When we opposed the filing of their late amicus brief, the MML and MTA asked the court to find our opposition to their motion for a late filing – something that was clearly their own fault – to be “vexatious.” A vexatious finding could have subjected my attorney and me to disciplinary action (that could include actual or punitive damages). The court of appeals gave the MML’s and MTA’s asinine request for a vexatious finding all the attention it deserved – by ignoring the request entirely.

The amicus brief filed by the MML and MTA in the Michigan Supreme Court is no different. This time, the MML and MTA claimed that my attorney made a “gross misstatement,” and was “selective,” “misleading,” “more than disingenuous or sloppy,” which practice “should not be tolerated by the court.”

O.M.G.! O.M.G.! O.M.G.! What on earth did my lawyer do that was so terrible that the MML and MTA wasted precious words discussing it in a brief that was supposed to be dedicated to helping the Michigan Supreme Court make a decision involving transparency law for the entire state?

Honestly, I’m not quite sure.
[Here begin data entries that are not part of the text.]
With r2SCAN meta-GGA, we obtain for Sc3TiB8 [P6/mmm] a formation energy of -0.9 eV atom⁻¹.
Calculations on NbCuO₃ [R3c, rhombohedral] (gap: HSE06, wavelength: 193, period: 100, width: 30, height: 150) with an index that was given by hand (remark: with an index that was given by hand) yield a wire-grid polarizer extinction ratio at 193 nm of 45.1 dB, a TM transmittance of the wire-grid polarizer at 193 nm of 28 %, a refractive index n of the film at 193 nm of 2.24 and a film extinction coefficient at 193 nm of 1.11.
With r2SCAN meta-GGA, we obtain for Al₄CoFe₂Mn [P4/mmm, tetragonal] a shear modulus μ of 83 GPa and a Young modulus of 205 GPa.
Calculations on MnGe₂O₅ [Pnma, orthorhombic] with HSE06 hybrid DFT yield a magnetization M of 0.0 Bohr magnetons per atom.
With r2SCAN meta-GGA, we obtain for K2YHf2O2N3 [R-3m] a magnetization M of 0.0 Bohr magnetons per atom.
With r2SCAN+rVV10, we obtain for Zn₂AsI [I-42d, tetragonal] a phononic thermal conductivity κph parallel to the crystallographic a axis at 300 K from the BTE at the r2SCAN level of 1.17 W m⁻¹ K⁻¹, a b-axis lattice thermal conductivity at 300 K from the Boltzmann transport equation with r2SCAN of 1.17 W m⁻¹ K⁻¹, a c-axis lattice thermal conductivity at 300 K from the Boltzmann transport equation with r2SCAN of 1.39 W m⁻¹ K⁻¹, a phonon mean free path at 50% cumulative lattice thermal conductivity at 300 K (BTE, r2SCAN) of 16.1 nm, an isotopically pure average lattice thermal conductivity at 300 K (r2SCAN, BTE) of 1.25 W m⁻¹ K⁻¹ and a four-phonon scattering fraction for heat-carrying modes at 300 K from the Boltzmann transport equation with r2SCAN of 21.0 %.
Calculations on Al₃BC [P3m1, trigonal] with r2SCAN meta-GGA yield a magnetization M of 0.0 Bohr magnetons per atom.
With r2SCAN meta-GGA, we obtain for InAlF6 [R-3] a shear modulus μ of 38 GPa and a Young modulus of 80 GPa.
With r2SCAN meta-GGA, we obtain for Bi₃La₁₉Ba₅S₂₉ [P1, triclinic] a magnetization M of 0.0 Bohr magnetons per atom.
With r2SCAN meta-GGA, we obtain for W₆BaBr₁₁Cl₃(10-14) [R3, rhombohedral] a γ_surf of 0.2 J/m^2.
With r2SCAN meta-GGA, we obtain for Rh₃Ca₂Sb(10-17) [R-3m, rhombohedral] a γ_surf of 1.3 J/m^2.
With r2SCAN meta-GGA, we obtain for YSF(11-22) [P-6m2, hexagonal] an ionization potential of 5.7 eV.
With a model fitted to full electron-phonon transport (PBEsol, on bands fitted to HSE06's), we obtain for CsSb₃O₈ [P-3m1, trigonal] (carriers: electrons) a highest direction-averaged electron power factor (PF), modelled by a fit to full matrix elements of 1.9 μW/(cm K²).
With r2SCAN meta-GGA, we obtain for HfTa3O6 [R-3] a formation energy of -2.9 eV atom⁻¹.
With r2SCAN+U, we obtain for K₄Cu₃O₅B [P2₁/m, monoclinic] a magnetization M of 0.0 Bohr magnetons per atom.
With r2SCAN+rVV10, we obtain for PbSiAsO6 [P312] a K0 of 163 GPa.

The sentence that the MML and MTA found worthy of so many adjectives is at page 12 of my brief, where my attorney made the following statement: “Public record” includes “records of public officials and employees.” He then proceeded to not-so-cleverly hide the source for that statement by not only citing to the case but also providing the exact page number from where the reference was taken. Shocking, right? 🙄

I’m going to reproduce what the MML and MTA said about the case quotation at page 15-16 of their amicus, and please feel free to look it up for yourself. I’m going to capitalize what they have bolded, and I’m going to omit the case/opinion citations because they aren’t relevant to what they seem to think is their oh-so-very-important point:

“Under the FOIA, a public record includes any writing that is owned, used, retained, or possessed by a public body in the performance of an official function, from the time the writing is created. M.C.L. § 15.232(c); WHILE THE TERM “PUBLIC RECORD” DOES NOT INCLUDE RECORDS NEITHER CREATED NOR OBTAINED BY A PUBLIC BODY [I’m excluding their case/opinion citations], IT DOES INCLUDE EXPENSE RECORDS OF PUBLIC OFFICIALS AND EMPLOYEES [I’m excluding their case citation and reference to omitted footnotes].”

Did you catch the grievous error? Don’t feel bad – I didn’t either. Not only was my attorney’s use of quotation marks proper, the statement he made was accurate. The case holds that public records include records of public officials and employees. In this instance, expense records are mentioned because those were the records that the parties were fighting over in the lawsuit. There is nothing that suggests the court was limiting its holding to ONLY expense records, which the court clearly signaled by the use of the word “include” in this part of the opinion. As you can clearly see, my attorney made no misrepresentation whatsoever regarding what the court said in the case.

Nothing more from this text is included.